Temperature control of real-time identified fixed bed reactor by adaptive sliding mode control equipped with Arduino in Matlab

Several control methodologies have been proposed in academia, but only a few of them have been implemented in industries due to their difficult implementation. This study is motivated by not only using low-cost data acquisition system such as Arduino in Matlab with little programming but also easy implementation of complex chemical process systems such as fixed bed reactor. An online identification and parameter estimation of a fixed bed reactor with Matlab package was developed. Designing a controller by using a nonlinear complicated model is a difficult task. A first-order discrete transfer function with unit delay has been identified for a fixed bed reactor for which a recursive least squares method with forgetting factor has been chosen. The Matlab program developed includes adaptive sliding mode control, determination of model order, and model verification. This work describes a Simulink-based model using Arduino, a data acquisition card used for interfacing with fixed bed reactor.

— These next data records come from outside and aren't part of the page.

Simulation summary

| Formula | Symmetry | Theory | Result |
|---|---|---|---|
| ScNi6As4 | P-6m2, hexagonal | DFT-r2SCAN | unscreened Drude plasma energy 3.27 eV; lowest principal unscreened plasma frequency 2.93 eV; lowest bulk plasmon energy 19.36 eV; solar absorptance αs (opaque) 46 %; luminous transmittance T_lum for a 10 nm thin film 29 %; hyperbolic window width 0.00 eV |
| Ca2Rh3Sb | R-3m, rhombohedral | DFT-r2SCAN | unscreened Drude plasma energy 3.63 eV; lowest principal unscreened plasma frequency 3.24 eV; lowest bulk plasmon energy 9.67 eV; negative of the ratio of the real to the imaginary part of the permittivity at 633 nm 0.57; solar absorptance αs (opaque) 38 %; luminous transmittance T_lum for a 10 nm thin film 31 % |
| Ca2AlSi | Amm2 | DFT-r2SCAN | unscreened Drude plasma energy 2.58 eV; lowest principal unscreened plasma frequency 1.42 eV; lowest bulk plasmon energy 12.64 eV; onset of interband transitions 0.38 eV; solar absorptance αs (opaque) 55 %; luminous transmittance T_lum for a 10 nm thin film 33 % |
| La11Ni4Ge6 | C2/m, monoclinic | DFT-r2SCAN | unscreened Drude plasma energy 1.27 eV; lowest principal unscreened plasma frequency 0.84 eV; lowest bulk plasmon energy 13.08 eV; solar absorptance αs (opaque) 48 %; luminous transmittance T_lum for a 10 nm thin film 26 %; hyperbolic window width 0.00 eV |
| Tm4Ni2InGe4 | C2/m | DFT-r2SCAN | unscreened Drude plasma energy 2.55 eV; lowest principal unscreened plasma frequency 2.11 eV; lowest bulk plasmon energy 15.54 eV; solar absorptance αs (opaque) 49 %; luminous transmittance T_lum for a 10 nm thin film 23 %; hyperbolic window width 0.00 eV |
| Ba2Rh5Ge4 | Fmmm, orthorhombic | DFT-r2SCAN | unscreened Drude plasma energy 3.09 eV; lowest principal unscreened plasma frequency 1.92 eV; lowest bulk plasmon energy 12.01 eV; solar absorptance αs (opaque) 47 %; luminous transmittance T_lum for a 10 nm thin film 36 %; hyperbolic window width 0.00 eV |
| LaHfCu | P4/nmm, tetragonal | DFT-r2SCAN | unscreened Drude plasma energy 4.63 eV; lowest principal unscreened plasma frequency 2.39 eV; lowest bulk plasmon energy 12.32 eV; negative of the ratio of the real to the imaginary part of the permittivity at 633 nm 0.37; solar absorptance αs (opaque) 37 %; luminous transmittance T_lum for a 10 nm thin film 26 % |
| IrPt2Al3 | P4/mmm, tetragonal | DFT-r2SCAN | unscreened Drude plasma energy 6.07 eV; lowest principal unscreened plasma frequency 5.07 eV; lowest bulk plasmon energy 20.57 eV; negative of the ratio of the real to the imaginary part of the permittivity at 633 nm 0.42; solar absorptance αs (opaque) 38 %; luminous transmittance T_lum for a 10 nm thin film 40 % |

A temperature trajectory tracking study was used in order to analyze the performance of the proposed strategy for control of the reactor. The controller implemented was developed using adaptive sliding mode control to control temperature of the fixed bed reactor. For safety concern, a constraint was applied to the control signal that is bounded between 0 degrees C and 130 degrees C. Temperature trajectory tracking using this algorithm is found to be good. The value of integral absolute error is found to be 387.6 for the experimental run up to 300 s.